2. Disallowance of ESOP expenses.
3. Disallowance u/s 14A of the Act.

Issue-wise Detailed Analysis:

1. TP Adjustment in respect of guarantee commission:

The first three grounds pertain to the TP adjustment in respect of the guarantee commission. The assessee provided a corporate guarantee to two of its associated enterprises (AEs). The Assessing Officer (AO), relying on the Transfer Pricing Officer (TPO), made an arms-length price (ALP) adjustment of Rs. 26,32,930 u/s 92CA at 0.77% of the loan amount for which the guarantee was provided. The assessee did not charge any guarantee fee from its AEs. The CIT(A) restricted the TP adjustment to 0.2%, amounting to Rs. 5,71,727/-. The Departmental Representative contested this restriction, while the Authorized Representative supported the CIT(A)'s order.

The Tribunal found that the TPO had benchmarked the transactions based on a bank guarantee provided by Indusland Bank Ltd to the assessee. The guarantee commission rate was worked out at 0.52%, and a markup of 0.25% was applied by the TPO, resulting in an ALP rate of 0.77%. The CIT(A) noticed that the guarantee commission paid was for a period of 822 days, and the proportionate rate for 365 days was only 0.2%. The CIT(A) also found no justification for the 0.25% markup as the internal CUP was based on a third-party transaction. The Tribunal upheld the CIT(A)'s decision, finding it reasonable and correct, and dismissed the Revenue's ground.

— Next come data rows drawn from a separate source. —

When trigonal MgPb₂Se₂Te [P3̄m1, no. 164] (+1.6% uniaxial strain along [0001]) is calculated with PET-MAD-S 1.6 (machine-learned potential), the lowest optical phonon at the zone centre (negative if imaginary) is 45.30 cm⁻¹.

We ran DFT (PBE) on a two-dimensional crystal of MoS₂ and found that its lowest optical phonon at the zone centre (negative if imaginary) is 276.5 cm⁻¹.

When TaNi2 [I4/mmm] (+2.25% biaxial strain in the (100) plane, other dimensions held) is calculated with DFT (PBE), the lowest optical phonon at the zone centre (negative if imaginary) is 154.3 cm⁻¹.

When SnSi3Ge4 [I-42m] (+2.4% shear strain between [001] and [110]) is calculated with GFN1-xTB (tight binding), the lowest optical phonon at the zone centre (negative if imaginary) is 59.27 cm⁻¹.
{"formula": "cleavage of the Si–O bond in the Ti silicate model cluster Si(OH)₃-OTi(OH)₃ by aqueous HF", "case": "3 further explicit waters, etchant at 1 mol/L, associative path", "xc": "ωB97M-V/C-PCM//B3LYP-D4", "remark": "this method missed its lab check; the metal has fewer neighbors than in many solids, so may react far more easily than its film; the metal may hold too few waters; forms with a further bridge, which can be much lower, were left out", "largest free energy barrier at 25 °C measured from the reactants or any preceding minimum [kJ mol⁻¹]": 54.1, "log10 of the Eyring rate constant per bond (s⁻¹) at 25 °C and 1 M etchant": 3.3}
{"formula": "the reaction CH3CO* + O* → CH2CO* + OH* on Mo(110)", "xc": "harmonic transition-state theory on r2SCAN+rVV10//rev-vdW-DF2", "remark": "the same calculation in rev-vdW-DF2 missed its lab check on barriers", "log10 of the forward rate constant in site⁻¹ s⁻¹ at 200 °C and unit coverages": -1.9, "log10 of the forward rate constant in site⁻¹ s⁻¹ at 300 °C and unit coverages": 0.5, "log10 of the forward rate constant in site⁻¹ s⁻¹ at 400 °C and unit coverages": 2.3, "log10(k_rev/s⁻¹) at 300 °C, per site at unit coverages": 8.8}
{"formula": "H + B(CH₃)₃ → H₂ + B(CH₂)(CH₃)₂ (abstraction, gas phase)", "xc": "r2SCAN-D4//ωB97X-D3(BJ)", "remark": "the same calculation in ωB97M-V missed its lab check on activation energies", "enthalpy of activation at 298 K (doublet pathway, from separated reactants) [kJ mol⁻¹]": -4.3}
{"formula": "ZnGaInO₄", "sg": "#10", "case": "S_O defect, with its cations ordered, on the O site with 1 Ga + 3 In neighbours at a mean 2.15 Å, net spin 1 μB at charge +1 and 0 μB at charge 0, in a metastable form at charge +1", "xc": "DD-r2SCAN + one-dimensional multiphonon theory with HSE06 coupling", "remark": "one charge is never the lowest (negative U); the carrier changes its orbital on the way; other routes probably dominate; such values missed their lab check badly, and real capture can be far faster", "electron capture cross section by direct multiphonon emission at 300 K for the defect in charge state +1 [cm²]": 3.4e-23}
{"formula": "BaF₂", "sg": "#225", "case": "(211) cleavage, fluorite-type structure, cut between atomic planes 1.26 Å apart, with Ba and F outermost on both sides", "xc": "DFT (r2SCAN)", "rigid decohesion energy at an opening of 1.05 Å [J/m^2]": 0.787, "rigid decohesion energy at an opening of 1.4 Å [J/m^2]": 1.053, "rigid decohesion energy at an opening of 1.9 Å [J/m^2]": 1.339, "rigid decohesion energy at an opening of 2.6 Å [J/m^2]": 1.590, "rigid decohesion energy at an opening of 3.6 Å [J/m^2]": 1.769, "decohesion energy for complete rigid separation [J/m^2]": 1.935}
{"formula": "vacuum-separated Hf₀.₅Zr₀.₅O₂ (111) slab containing 5 cation layers and constructed from the monoclinic structure (space group P21/c)", "case": "Hf and Zr in alternate planes, with 2 H2O taken up on each face per 49 Å² cell", "xc": "one-shot HSE06 on r2SCAN+rVV10 orbitals and geometries", "remark": "not checked against measurements", "energy above the monoclinic bulk (space group P21/c), with H₂O referenced to the free molecule at 0 K [meV per cation]": 111.1}
{"formula": "gas-phase reaction Hf(NMe2)2(OiPr)2 → Hf(NMe2)2(OiPr) + OiPr", "xc": "ωB97M(2)//PBE0-D3(BJ)", "remark": "not checked against measurements", "BDE_298 [kJ mol⁻¹]": 511.5}
{"formula": "HCl adsorbed on chlorinated α-Al2O3(0001), with 5.1 terminal Cl and 5.1 bridging OH per nm²", "case": "coverage 0.73 per nm², intact", "xc": "rev-vdW-DF2//r2SCAN+rVV10", "remark": "not checked against measurements", "adsorption energy E_ads (negative = exothermic) [eV]": -0.17}
{"formula": "the reaction SiH3N(C(CH3)(NCH3))(CH3)* → Me-amd* + SiH3* on Ru(0001)", "case": "Me-amd: N,N'-dimethylacetamidinate", "xc": "harmonic transition-state theory on rev-vdW-DF2", "remark": "this method missed its lab check on barriers; it probably has a faster way to split; only an estimate, as no saddle converged; a reactant or product has no intact minimum", "log10(k_rev/s⁻¹) at 300 °C, per site at unit coverages": 0.6}
{"formula": "SiO₂/Si(110) stack (structure 2)", "case": "Si atom (bonded to 4 O at 1.60 to 1.62 Å; 4.6 Å into the amorphous SiO2 from the interface) in a stack", "xc": "PBEsol ΔSCF on HSE06 geometries", "remark": "atoms' shifts narrowly missed their lab check; one small model of the interface; the frozen core made Si's shifts 12% too large in test molecules; includes this model's interface dipole", "ΔBE(Si 2p) vs. the mean in the Si interior [eV]": 3.72, "Si 2p XPS shift (initial-state part, referenced to the average peak position inside the Si) [eV]": 1.40, "final-state part of the Si 2p CLS (vs. Si interior mean) [eV]": 2.32}
{"formula": "single Cu atom adsorbed on the Ti(0001) surface at a biaxial tensile strain of 1.5%", "xc": "transition-state theory on RPBE with PBEsol's prefactor", "remark": "not checked against measurements; only a scale, as the barrier is under 3 kT", "hopping rate per path in the easiest direction at 25 °C [s⁻¹]": 6.2e+11, "hopping rate per path in the easiest direction at 100 °C [s⁻¹]": 7.9e+11, "hopping rate per path in the easiest direction at 250 °C [s⁻¹]": 1e+12, "hopping rate per path in the easiest direction at 400 °C [s⁻¹]": 1.2e+12}
{"formula": "gaseous Al(CH2Ph)Cl2", "case": "name: (benzyl)dichloroaluminium", "xc": "ωB97M-V without VV10//ωB97X-D3(BJ)", "total dipole moment [D]": 2.01}
{"formula": "lanthanum–thallium neutral-atom pair in isolation", "case": "lowest electronic state found, spin-unrestricted", "xc": "scalar-relativistic ωB97M-V", "remark": "unlike r2SCAN's", "number of excess majority-spin electrons at a distance of 1 Å": 2}
{"formula": "solid [Pb(acac)2] complex", "case": "molecular crystal, space group P21/c, 4 formula units per primitive cell", "xc": "rev-vdW-DF2", "remark": "this method missed its lab check on differences between like compounds", "change in zero-point vibrational energy (ZPVE) upon sublimation [kJ mol⁻¹]": -3.0}
{"formula": "amorphous phase of In-Ga-Zn-O with 2:1:2 cation stoichiometry", "case": "Zn atom (neighbours O at 1.97, 2.03, 2.03 and 2.09 Å; nearest metal In at 2.90 Å; 2.15 Å from the defect) at an O vacancy (charge +2; the missing O was bonded to 1 Ga and 3 Zn; nearest metals Ga at 2.1 Å, Zn at 2.2 Å, Zn at 2.3 Å, Zn at 2.7 Å and Zn at 3.2 Å)", "xc": "DFT (r2SCAN)", "remark": "such values missed their lab check; a learned potential made the glass; includes a lasting rearrangement of the glass", "⁶⁷Zn quadrupole coupling C_Q (eQV_zz/h) [MHz]": -17.6, "quadrupolar asymmetry": 0.81}
{"formula": "Al₂O₃/Si(001) stack", "case": "Al atom (bonded to 4 O at 1.71 to 1.93 Å; 2.0 Å into the amorphous Al2O3 from the interface) in a stack", "xc": "HSE06 ΔSCF", "remark": "atoms' shifts narrowly missed their lab check; one small model of the interface; the frozen core made Al's shifts 12% off in test molecules", "Al 2p core-electron binding energy shift (ΔCEBE), with the a-Al₂O₃ interior average set to zero [eV]": -0.44}
{"formula": "GeSi3", "sg": "P-4m2", "case": "Ni on Si's site, an ordered alloy, on the 1c site with 4 Si neighbours at a mean 2.36 Å, in the growth that favours it most, with chemical potentials relative to the elements of -1.05 eV for Ni and 0 eV for Si", "xc": "r2SCAN with HSE06 band edges", "remark": "the defect may not keep this charge in a larger cell; not checked against measurements", "defect formation energy at the valence band maximum (q = -2) [eV]": 4.53}
{"formula": "pre-reaction adduct in the vapor-phase ligand substitution In(CH₃)₃ + SiH₃N(CH₃)₂ → In(N(CH₃)₂)(CH₃)₂ + SiH₃CH₃", "case": "singlet", "xc": "PW6B95-D3(BJ)//ωB97X-D3(BJ)", "remark": "not checked against measurements", "H_rel (298 K, separated reactants as zero) [kJ mol⁻¹]": -54.4}
{"formula": "gas-phase dissociative electron attachment e⁻ + PH(iPr) → PH⁻ + iPr", "xc": "PBE0-D3(BJ)//ωB97X-D3(BJ)", "remark": "not checked against measurements", "minimum energy thermochemically required for the reaction at 0 K [eV]": 1.64}
{"formula": "first transition state in the aqueous cleavage of the Si-N bond of Si(NH2)3-NHSiH3 (a cluster model of silicon nitride) by water (helped by acetic acid)", "case": "3 further explicit waters, etchant at 1 mol/L, associative path; at this point: Si-O forms", "xc": "B3LYP-D4/C-PCM", "r(Si–N_leaving) [Å]": 1.713, "magnitude of the imaginary wavenumber [1/cm]": 102, "length of the forming Si–O bond [Å]": 2.410, "bond angle between the attacking and departing groups [degrees]": 86}
{"formula": "single Fe atom on free-standing monolayer 1H-WS₂ with a single W vacancy", "case": "where it lands, in a periodic sheet of 80 atoms", "xc": "HSE06+rVV10 on r2SCAN+rVV10 geometries", "HOMO level, with the atom-side vacuum level as zero [eV]": -6.18, "ε_LUMO relative to E_vac on the atom's side [eV]": -4.91}
{"formula": "wurtzite InN", "sg": "#186", "case": "Ta_In defect", "xc": "hybrid DFT (HSE06)", "nearest-neighbour Ta–N distance, charge state +2 [Å]": 1.96, "displacement of Ta from the lattice site in charge state +2 [Å]": 0.01}
{"formula": "amorphous phase of In-Ga-Zn-O with 3:1:1 cation stoichiometry", "case": "O atom (bonded to 3 In; to 4 In without the defect; 3.96 Å from the defect) at interstitial H (charge -1; as a hydroxyl; nearest metals Ga at 2.3 Å, In at 2.5 Å, In at 2.5 Å, In at 2.8 Å and Ga at 2.9 Å)", "xc": "HSE06 on r2SCAN geometries", "remark": "such values missed their lab check; a learned potential made the glass; it may ionize in a larger cell; metals trap two of the electrons, and in HSE06 such forms are almost never as stable as charge +1; includes a lasting rearrangement of the glass", "oxygen-17 quadrupolar coupling C_Q [MHz]": 4.08}
{"formula": "the reaction SiI2N(C(CH3)(NCH3))(CH3)* → SiIN(C(CH3)(NCH3))(CH3)* + I* on Ru/Si-terminated CsCl-type RuSi(110)", "xc": "rev-vdW-DF2", "remark": "the saddle has no imaginary mode on a rigid slab", "Si-I separation at the saddle point for the dissociating bond [Å]": 3.50, "q_ads(TS), net Bader charge [e]": -0.36, "zero-point vibrational energy correction to the forward reaction barrier [eV]": -0.01}
{"formula": "InSb", "sg": "#216", "case": "Sc_In at the (111) intrinsic stacking fault, charge 0", "xc": "PBEsol on rescaled r2SCAN geometries (VASP)", "remark": "not checked against measurements", "segregation energy at the site closest to the fault plane (negative = bound) [eV]": -0.080}
{"formula": "fcc Ir", "sg": "#225", "case": "vacancy-assisted diffusion of substitutional rhenium on iridium sites, path: the lowest for long-range travel", "xc": "DFT (PBEsol)", "remark": "a rival form or path lies close; this method missed its lab check", "ΔVm (> 0 if the migration barrier rises under compression) [Å³]": 3.5, "strain derivative of the migration barrier for biaxial strain in the (111) plane (tensile positive), minimum over orientations [meV/%]": -149, "strain derivative of the migration barrier for biaxial strain in the (111) plane (tensile positive), maximum over orientations [meV/%]": -102, "lowest (signed) strain coefficient of the migration energy among orientations, under uniaxial tension along [100] [meV/%]": -183, "maximum strain derivative of the migration barrier over orientations, uniaxial stress along [100] (tensile strain positive) [meV/%]": 37}
{"formula": "zinc blende Si₀.₅Ge₀.₅", "case": "(V_Si–Sn_Ge) defect complex, an ordered alloy, charge -2, atom: Ge with 3 Si at 2.40 to 2.44 Å and 1 Sn at 2.93 Å, 2.2 Å from the defect", "xc": "HSE06 ΔSCF on r2SCAN geometries", "remark": "such values missed their lab check; one k-point can split like atoms by about 0.3 eV", "EB(Ge 2p) − EB(Ge 2p, perfect crystal) [eV]": -1.11}
{"formula": "adsorbed Ta6 cluster on the basal plane of monolayer 1T-HfS₂", "case": "lowest form found, unreacted with the surface", "xc": "rev-vdW-DF2", "remark": "the same calculation in r2SCAN+rVV10 missed its lab check; a much lower form may have been missed; rests on an intact structure that is metastable against reacting with the surface", "ΔE of fission into supported clusters of size 3 and 3 [eV]": 4.26}
{"formula": "HCO* dissociation to CH* + O* on Si-terminated IrSi(011) (cell axes ordered b < a < c)", "xc": "harmonic transition-state theory on optB88-vdW//rev-vdW-DF2", "remark": "the same calculation in rev-vdW-DF2 missed its lab check on barriers", "log10 of the forward rate constant in s⁻¹ at 200 °C": 1.4, "log10 of the forward rate constant in s⁻¹ at 300 °C": 3.5, "log10 of the forward rate constant in s⁻¹ at 400 °C": 4.9, "log10(k_rev/s⁻¹) at 300 °C, per site at unit coverages": 11.6}
{"formula": "Ga₂O₃ (amorphous)", "case": "Ga atom (bonded to 4 O and 1 H; to 4 O without the defect; 1.66 Å from the defect) at an O vacancy holding one H (charge -1; as H on metal; the missing O was bonded to 3 Ga; nearest metals Ga at 1.7 Å, Ga at 1.8 Å, Ga at 2.5 Å, Ga at 3.0 Å and Ga at 3.7 Å)", "xc": "LAK on r2SCAN geometries", "remark": "such values missed their lab check; a learned potential made the glass; metals trap two of the electrons, and in HSE06 such forms are almost never as stable as charge +1", "⁷¹Ga QCC (C_Q) [MHz]": 22.0}
{"formula": "amorphous In-Ga-Zn oxide (In:Ga:Zn = 1:3:6)", "case": "O atom (bonded to 4 Zn; 2.71 Å from the defect) at an O vacancy holding one H (charge -1; as H on metal; the missing O was bonded to 2 Ga and 2 Zn; nearest metals Ga at 1.8 Å, Ga at 2.2 Å, Zn at 2.4 Å, Zn at 2.6 Å and Zn at 2.9 Å)", "xc": "DFT (r2SCAN)", "remark": "such values missed their lab check; a learned potential made the glass; metals trap two of the electrons, and in HSE06 such forms are almost never as stable as charge +1", "oxygen-17 quadrupolar coupling C_Q [MHz]": -2.67, "quadrupolar asymmetry": 0.66}
{"formula": "Heusler AlHfNi₂", "sg": "#225", "xc": "r2SCAN + Boltzmann transport", "remark": "this method missed its lab check; the mean free path is too short for Boltzmann transport to be reliable", "λ_mfp at 295 K, from ρλ/ρe-ph [nm]": 2.46, "current-weighted average mean free path of electrons at 295 K [nm]": 2.92}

2. Disallowance of ESOP expenses:

The fourth ground pertains to the addition of Rs. 1,50,21,000/- on account of ESOP expenses. The assessee claimed ESOP expenses of Rs. 150.21 lakhs u/s 37 of the Act, representing the difference between the market value of shares as per SEBI guidelines and the value at which shares were issued to employees. The AO treated this expenditure as capital in nature or notional and disallowed it. The CIT(A) deleted the addition, following the ITAT's decision in the assessee's own case.

The Tribunal examined the issue in detail, citing various High Court and ITAT decisions, including Biocon Ltd., PVR Ltd., New Delhi Television Ltd., and others, which held that ESOP expenses are an ascertained liability and allowable under section 37(1) of the Act. The Tribunal found no reason to deviate from the CIT(A)'s findings and upheld the deletion of the addition on account of ESOP expenses, rejecting the Revenue's ground.

3. Disallowance u/s 14A of the Act:

The fifth ground pertains to the deletion of the addition of Rs. 3,52,52,300/- on account of disallowance u/s 14A of the Act. The assessee did not earn any exempt income during the year. The AO observed that the assessee had not made any disallowance u/s 14A in its return of income and accordingly made the addition. The CIT(A) deleted the addition, relying on the ITAT's decision in the assessee's own case.

The Tribunal noted that it is well-settled law that no disallowance can be made under section 14A if no exempt income is earned. The Tribunal cited several decisions, including those of the Supreme Court, Gujarat High Court, and Delhi High Court, which held that section 14A cannot be invoked where no exempt income is earned. The Tribunal found the facts in the current year identical to the previous year and upheld the CIT(A)'s order, confirming the deletion of Rs. 3,52,52,300/- on account of disallowance u/s 14A. The Revenue's ground was rejected.

Conclusion:

In the result, the appeal of the Revenue is dismissed. The order was pronounced in the open court on 04-06-2024.